Opinion: Help New Hampshire’s poorest schools by bringing back state’s local pension contribution
The NH Legislature should vote to restore the state’s decades-long practice of defraying the cost of pensions for local municipal workers and teachers, but it should do so in a fashion that helps the state’s poorest communities and focuses on schools.
The NH House has taken the first step to restore the state’s pension contributions on a 7.5 percent across-the-board basis in preliminarily passing House Bill 1417. Additional House and Senate votes will follow and present opportunities to amend the bill to address the historic financial inequalities in our state.
These inequalities affect most of the communities in our state because, in a property tax-based system, taxes are higher in the poorest communities, but residents get far less for their higher taxes. School budgets take up most of our local tax dollars. Communities with limited tax bases suffered most when the state downshifted pension costs and now deserve higher levels of reimbursement.
Communities with high property values can raise money more easily than poorer communities. By considering the ability of municipalities and school districts to raise money, the state may begin to reduce the inequities inherent in our state’s worst-in-the-nation overreliance on property taxes to fund important services.

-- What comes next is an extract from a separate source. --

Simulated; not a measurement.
{"formula": "Al2O3", "crystal": "Al2O3", "space_group": "R-3c", "property": "how much a point defect lowers the lattice thermal conductivity", "of": {"defect": "F between the atoms", "charge": -1, "unpaired_electrons": 0, "masses_amu": {"F": 19.0}, "1e20_per_cm3_as_percent_of_the_atoms": 0.085}, "series": ["Defects between the atoms in Al2O3, at a charge of −1, as scatterers of heat", "F between the atoms in Al2O3, at each charge, as a scatterer of heat", "F between the atoms in different crystals, at a charge of −1, as a scatterer of heat"], "method": {"programs": "VASP 6.6.1 for the forces, phono3py 4.13 for three-phonon scattering and the Boltzmann equation, FourPhonon 1.3 for four-phonon scattering, and our own scripts for isotope scattering (by Tamura's formula), relaxations, force constants and T-matrix", "steps": ["The defect's spin and starting structure were taken from a separate search of ours in VASP, among several structures. By that search's energies in r²SCAN, set against HSE06's band edges, this is its stable charge for Fermi levels from 2.61 to 8.11 eV above the valence-band top, in a gap of 8.11 eV.", "It was relaxed in r²SCAN in supercells of 80 and 160 sites, and from r²SCAN's structure in HSE06 and in PBEsol in 80, each at that method's own lattice constants, in a uniform background charge. Its distances and stretching constants are given for the large supercell in r²SCAN, and for the small one in the other two.", "In each of those, force constants were calculated for the guest and its first neighbours, and for any far-moved or spin-bearing atoms and their neighbours, by moves of ±0.02 Å, with symmetry used for equivalent atoms. In r²SCAN's small supercell that was done for the nearest 15 atoms, out to about the second neighbours, and every method takes the outer ones' part from there. HSE06 and PBEsol take the change from the small supercell to the large one from r²SCAN. Further out, to about 8 Å, the change in the force constants comes from the defect's strain and the pure crystal's third-order constants.", "Each phonon's rate of scattering is the T-matrix's, which holds to all orders for one defect in an endless crystal (after Mingo and others, 2010). It's averaged over the defect's orientations, multiplied by the concentration, and added to the phonon's other rates. Mass and bonds interfere, so their separate parts don't add up to the whole. For long waves the rate goes as the square of the frequency times the density of states. A resonance here is a peak at which the rate is at least five times that law's. Only the highest peak is tested, and one whose rate is far below the most that a resonant mode can scatter isn't counted. That rule is rough. In a test on about 400 of the weaker peaks that pass it, nine in ten had a channel whose phase shift passes π/2, as a resonant mode's does. But so did most of those that fall just short, so where no clear resonance is found there may still be a resonant mode. A verdict at a band's edge can also depend on our grid of frequencies.", "The pure crystal was relaxed in each method, at 0 K and with no thermal expansion. HSE06's was relaxed in r²SCAN with the hybrid's change in the forces and stress added, as found in a supercell of 80 atoms.", "Its harmonic force constants come from moving each atom by ±0.02 Å, in r²SCAN in a supercell of 160 atoms. HSE06's and PBEsol's are those, plus the method's own difference from r²SCAN in 80 atoms. Each supercell has one k-point, away from Γ, and a cutoff of 420 eV. The dipoles' long-range part has VASP's Born charges in PBEsol, and the electronic permittivity in r²SCAN from our DFT code. It's multiplied by 1.01 in HSE06 and 0.92 in PBEsol, as fitted to their distant force constants.", "Its third- and fourth-order constants were fitted to the forces in small, randomly shaken supercells, in r²SCAN and in PBEsol. HSE06 has no fit of its own. It takes r²SCAN's, with the third order multiplied by 0.99, the ratio of the two methods' cubic forces in one shaken supercell.", "The conductivity is the lattice's alone, with three-phonon, four-phonon and natural isotope scattering, and is a mean over directions unless one is named. Relaxation times were summed over 2,535 wavevectors, with a correction of ours 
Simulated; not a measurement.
{"formula": "AgB12H12", "space_group": "P-1", "property": "band gap", "method": {"name": "HSE06, without phonons or spin–orbit coupling", "program": "dft", "known_error": "We have no test on such magnets, and in our tests on 44 magnetic insulators of 3d metals HSE06 missed the measured gap by 0.7 eV on average."}, "notes": ["Whether the gap is direct is judged in the zone of the magnetic cell, which is twice as large as the crystal's primitive cell and folds its bands.", "The remaining notes are on the crystal's structure and ground state.", "r²SCAN+rVV10 can choose the wrong magnetic order, or give one to a crystal that really has none."], "caution": "The crystal's structure or ground state is in some doubt; see the notes after the results.", "structure": {"cell": {"a": 6.331, "b": 6.942, "c": 11.664, "alpha": 84.29, "beta": 78.85, "gamma": 64.34}, "sites": [["Ag", "2i", 0.1258, 0.2222, 0.2516], ["B", "2i", 0.0128, 0.5881, 0.1789], ["B", "2i", 0.0335, 0.0579, 0.7034], ["B", "2i", 0.0832, 0.8098, 0.161], ["B", "2i", 0.1029, 0.6622, 0.296], ["B", "2i", 0.1351, 0.4178, 0.6784], ["B", "2i", 0.1634, 0.1988, 0.6008], ["B", "2i", 0.1667, 0.1805, 0.8951], ["B", "2i", 0.1946, 0.9572, 0.8189], ["B", "2i", 0.302, 0.3248, 0.7937], ["B", "2i", 0.3469, 0.9632, 0.6735], ["B", "2i", 0.4118, 0.1923, 0.6569], ["B", "2i", 0.4244, 0.0455, 0.7904], ["H", "2i", 0.065, 0.0198, 0.3501], ["H", "2i", 0.1153, 0.5832, 0.6212], ["H", "2i", 0.1396, 0.4294, 0.1183], ["H", "2i", 0.1609, 0.2052, 0.4991], ["H", "2i", 0.1695, 0.1733, 0.9967], ["H", "2i", 0.2172, 0.7939, 0.8706], ["H", "2i", 0.252, 0.8109, 0.0963], ["H", "2i", 0.2873, 0.554, 0.3272], ["H", "2i", 0.3882, 0.4263, 0.8265], ["H", "2i", 0.4017, 0.0477, 0.1572], ["H", "2i", 0.4207, 0.8045, 0.4081], ["H", "2i", 0.4711, 0.8035, 0.6208]], "relaxed_in": "r²SCAN+rVV10", "starting_structure": "a guess, made by putting other elements into another crystal's structure, and relaxing or resizing it with learned potentials"}, "values": {"band_gap_eV": 0.95, "gap_type": "indirect", "least_direct_gap_eV": 1.07, "sizes_of_the_largest_moments_within_atomic_spheres_μB": {"Ag": 0.3}}, "ground_state": {"method": "r²SCAN+rVV10", "program": "dft", "energy_above_hull_meV_per_atom": 33, "band_gap_eV": 0.28, "magnetic_order": "antiferromagnetic"}, "notes_on_the_results": {"notes": ["The remaining notes are on the crystal's structure and ground state.", "The crystal's relaxation began in space group Cc with 50 atoms in the primitive cell, and didn't keep that symmetry."]}, "run_times": {"this_property": ["HSE06 single point with band energies, 3 runs (100 atoms, 8 k-points, spin-polarised): from 93 s (bands at 6 k-points) to 2.4 min (bands at 15 k-points) on 32 vCPUs (Intel Xeon), summing to 5.5 min.", "PBEsol+U single point (100 atoms, 4 k-points, spin-polarised): 5 s on 16 vCPUs (AMD EPYC).", "HSE06 single point (100 atoms, 8 k-points, spin-polarised): 52 s on 32 vCPUs (AMD EPYC).", "Together these used 3.4 vCPU-hours."]}}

In other words, the state can begin to address multiple problems by tilting its pension contributions towards our poorest communities.
First, the state must restore its contributions to local pensions. The state’s retirement system was formed, in part, based on the state’s promise to defray 35 percent of the cost of local pensions if communities agreed to join the state system. This promise was made in 1967 and was continued for four decades. In 2010, with short notice, the state reneged on its promise by discontinuing its contribution, and this has been the case for the last decade. Note, the retirement system did not become 35 percent cheaper. The state just downshifted $50 million in funding responsibilities to the only local source of revenue, the property tax. Now, the Legislature is considering restoring a 7.5 percent contribution. It’s better than nothing.
A community’s ability to raise revenues through property taxes is a simple math problem: the value of the property in the community times the tax rate equals the revenue raised. The value of property within a town’s or school district’s boundaries determines that community’s financial strength.
The New Hampshire Department of Education maintains a report on its website called “Equalized Valuation per Pupil” that allows for an apples-to-apples comparison of the financial strength of school districts across the state. Using 2020 numbers, the Claremont School District has an equalized valuation of $469,000 per child. This means that Claremont has $469,000 worth of property against which it can levy its school taxes for each child in the district. Newington’s equalized valuation is $15 million per child. The gross disparity has obvious consequences. Newington has 30 times more property value to tax than Claremont for every child in the school district and is 30 times stronger financially.
Even though Newington spends much more on each of its school children than Claremont, Newington’s school tax rate in 2020 was only $2.53. Claremont’s was $20.37. A $200,000 home in Newington pays $506 in school taxes each year. A $200,000 home in Claremont pays $4,074. Businesses in Claremont are similarly taxed at much higher rates than other communities.
It is obvious what these tax rates do to economic development in our poorest communities. Just think of Somersworth competing for a business when its school taxes are two and a half times more than the school taxes in Portsmouth.
Another way to look at financial strength is to ask how much of a hit school tax take to generate $1 million in income for a school district.
In property-poor Winchester, where pensions costs are in the hundreds of thousands of dollars, school taxes must go up by $2.88 to raise $1 million in revenue. In Berlin, where pension costs are more than $1 million each year, it’s $1.80. By contrast, to raise $1 million in revenue, Moultonborough must only raise its taxes by $0.26, and in Portsmouth it takes an increase of $0.14.
The total cost of restoring a 7.5 percent contribution is estimated at around $28 million. Instead of giving 7.5 percent to every community, make the state’s contribution in inverse proportion to property values.
For example, pay 90 percent of the pension costs in the state’s poorest communities, such as Claremont, Winchester and Berlin, and pay lesser amounts to the state’s wealthiest communities. Even better, funnel the entire $28 million into reducing pension costs in school districts alone. This will make a huge difference to the poorest districts.
Here’s a bonus. As the retirement monies are not school adequacy funds, they can be targeted without violating the constitution.
Bring all public school advocates together, whether they support the Claremont school-funding principle that requires the state to pay the full cost of an adequate education in all schools or whether they would like to amend the state constitution to permit targeting aid. Public education needs its supporters on the same page. Partial restoration of the state’s promise to fund local pension costs is a good first step.
Contact your legislators and encourage them to create a multi-faceted win by supporting HB 1417 and tilting it to help our poorest communities.
Andru Volinsky was lead counsel in the Claremont school-funding cases, was a two-term executive Councilor, ran for governor and is now the Civic Scholar in Residence at Franklin Pierce University.